** EXERCISE PROMPT **
From the line that includes "Al3N2Sb [P3m1, no." to the closing line of the data, please transcribe every line exactly and add nothing.

##############################

AgCu2SbS4 (space group I-42m); PET-MAD-S 1.6 (machine-learned potential); softest optical mode frequency at q = 0 (negative if unstable): 45.52 1/cm
PbZrO3 (lead zirconate) (space group Amm2), uniaxially strained by +0.75% along [001]; HSE06; calculated band gap: 3.70 eV
Cd2HgSSe2 (space group Cm); HSE06; calculated band gap: 1.03 eV
C10H10F6IN2P (space group C2/m), biaxially strained by -0.5% in the (100) plane; r2SCAN+D3(BJ); longest center-to-vertex distance in the P coordination polyhedron: 1.619 angstrom
Sc2LuMg3N3O3 (space group C2/m); PBEsol; calculated band gap: 0.66 eV
Hf3Si3N8 (space group C2), +1% biaxial strain in the (001) plane, other dimensions held; HSE06@PBE; calculated band gap: 3.12 eV
NbTi2Te4 (space group C2/m), +2.25% biaxial strain in (001), no Poisson relaxation; r²SCAN; magnetic moment: 0.40 μ_B/atom
PbCdCs2 (space group Cmcm); PBEsol; formation energy from the elements: -0.18 eV/atom
Mg6Rh2Pt (space group P-3m1), -2% biaxial strain in the (0001) plane; LDA; N(E) within ~0.2 eV of E_F: 0.293 states/eV per atom
Cd2Be4Se3S3 (space group P1); PBEsol (remark: doubtful); electron effective mass: 0.42 mₑ
RuCo2Si2 (space group R3m); PBEsol; V/N: 11.4 Å³/atom
Pb7SSe5Te (space group R3m), uniaxially strained by +1.5% along [0001]; HSE06; calculated minimum direct band gap: 0.851 eV
Tl6Pd (space group P4/mmm); r²SCAN; mass density: 11.30 g cm⁻³; average nearest-neighbour interatomic distance: 3.044 angstrom; a: 4.801 angstrom; unit cell dimension c: 8.501 angstrom; mean distance between the Tl site and its first-shell neighbors: 3.350 angstrom
Al6OsReU4 (space group P-3m1), +4.5% [0001] uniaxial strain, lateral dimensions fixed; PBEsol+SOC; N(E) within ~0.4 eV of E_F: 1.749 states/eV per atom; largest atomic spin magnetic moment: 1.723 μB; magnitude of the largest atomic orbital magnetic moment: 1.154 μB
GaCrB2O6 (space group R-3), 120° spin spiral; HSE06; magnetic moment: 0.00 μ_B/atom
PtSn2Te6 (space group P-3m1), biaxially strained by -2.4% in the (10-10) plane; rev-vdW-DF2; calculated band gap: 0.00 eV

Ba2CaMg [Imm2, no. 44]; LDA; calculated band gap: 0.0 eV
BaRh [P63/mmc, no. 194]; HSE06; formation energy: -0.2 eV per atom
C3HfSi2 [Imm2, no. 44]; SevenNet-0 (machine-learned potential); lowest optical phonon at the zone centre (negative if imaginary): 145.4 cm⁻¹
CrFe2Ti [P4/mmm, no. 123]; PBEsol (remark: without LO-TO splitting); highest zone-center phonon: 317 cm⁻¹
Al2As3Ga3P2 [R3m, no. 160]; AM05; calculated smallest direct gap: 1.136 eV
AlInN2 [P-4m2], +3% uniaxial strain along [100], other dimensions held; SOGGA11; energy relative to the unstrained cell: 9.951 meV/atom; uniaxial stress, positive in tension: 8.244 GPa
corundum-type gallium oxide, under uniaxial strain of +4.5% in the [1-100] direction, other dimensions fixed; PBEsol; lowest optical phonon at the zone centre (negative if imaginary): 135.5 cm⁻¹; mean electronic relative permittivity: 4.665; long-wavelength refractive index (mean over directions): 2.160; vs lab value: Ga2O3 (R-3c): refractive index 2.01 (film, 269 nm, at 633 nm, spectroscopic ellipsometry); unstrained Ga2O3 (α, corundum, R-3c): electronic permittivity 3.69
SSe2Te3Zn6 [Pm, no. 6]; PBEsol (remark: doubtful); mean electronic relative permittivity: 8.238; long-wavelength refractive index (mean over directions): 2.870
α-magnesium sesquicarbide, -3.6% (001) biaxial strain; BEEF-vdW; energy relative to the unstrained cell: 20.50 meV/atom; mean in-plane stress, positive in tension: -6.922 GPa
BaMg2N2 [P-3m1, no. 164]; r²SCAN0; calculated smallest direct gap: 3.223 eV
AuHfZr4 [P4/mmm, no. 123]; LDA+SOC; density of states within about 0.2 eV of the Fermi level: 1.148 states/eV per atom
Cu3Mg2Zn3 [Amm2, no. 38]; PBEsol; phonon-limited resistivity at 300 K: 7 μΩ cm
MgCu2Te2 [R-3m]; PET-OMAD-S (machine-learned potential); elastic constant C11: 91.47 GPa; elastic constant C12: 41.91 GPa; elastic constant C13: 34.94 GPa; elastic constant C33: 128.4 GPa; elastic constant C44: 0.32 GPa
GaPdV [P-62m, no. 189]; r²SCAN; density: 8.523 g/cm³; mean distance to the nearest neighbour: 2.635 Å; lattice constant a: 7.349 Å; lattice constant c: 2.838 Å; mean distance from the Pd site to its 11 nearest neighbours: 2.699 Å
Br3CsK2 [P-3m1, no. 164]; PBEsol; formation energy: -1.9 eV per atom
Ag2Au2BaCa [P-3m1, no. 164]; HSE06; density of states within about 0.2 eV of the Fermi level: 0.283 states/eV per atom; shear modulus (Hill average): 18.20 GPa; Young's modulus (Hill average): 48.26 GPa; elastic constant C11: 89.01 GPa; elastic constant C12: 56.41 GPa; elastic constant C13: 23.65 GPa
Al3N2Sb [P3m1, no. 156]; PBEsol; lowest optical phonon at the zone centre (negative if imaginary): -40.55 cm⁻¹
Ba2F2Nb2OSe2 [I4/mmm, no. 139]; HSE06; volume: 19 Å³ per atom
Sc3Ni [Immm]; PET-OMat-S (machine-learned potential); volume: 20 Å³ per atom
Cu7Te [Fm-3m, no. 225]; HSE06; density of states within about 0.2 eV of the Fermi level: 0.318 states/eV per atom
BaSb2O6 [P4/mmm], +1% biaxial strain in the (001) plane; HSE06 (remark: without LO-TO splitting); highest zone-center phonon: 940 cm⁻¹
Ca2FeO6W [Fm-3m, no. 225]; r²SCAN (remark: without LO-TO splitting); highest zone-center phonon: 849 cm⁻¹
MoO8V2 [Cmm2, no. 35], -2.25% uniaxial deformation along [010]; r²SCAN (remark: without LO-TO splitting); highest zone-center phonon: 1028 cm⁻¹
HfS8SnV2 [P2/m, no. 10], in the SnHfNb2S8 lattice; HSE06+D3(BJ) (remark: doubtful: the cell isn't fully relaxed); calculated band gap: 0.0 eV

##############################

** TASK OUTPUT **
Al3N2Sb [P3m1, no. 156]; PBEsol; lowest optical phonon at the zone centre (negative if imaginary): -40.55 cm⁻¹
Ba2F2Nb2OSe2 [I4/mmm, no. 139]; HSE06; volume: 19 Å³ per atom
Sc3Ni [Immm]; PET-OMat-S (machine-learned potential); volume: 20 Å³ per atom
Cu7Te [Fm-3m, no. 225]; HSE06; density of states within about 0.2 eV of the Fermi level: 0.318 states/eV per atom
BaSb2O6 [P4/mmm], +1% biaxial strain in the (001) plane; HSE06 (remark: without LO-TO splitting); highest zone-center phonon: 940 cm⁻¹
Ca2FeO6W [Fm-3m, no. 225]; r²SCAN (remark: without LO-TO splitting); highest zone-center phonon: 849 cm⁻¹
MoO8V2 [Cmm2, no. 35], -2.25% uniaxial deformation along [010]; r²SCAN (remark: without LO-TO splitting); highest zone-center phonon: 1028 cm⁻¹
HfS8SnV2 [P2/m, no. 10], in the SnHfNb2S8 lattice; HSE06+D3(BJ) (remark: doubtful: the cell isn't fully relaxed); calculated band gap: 0.0 eV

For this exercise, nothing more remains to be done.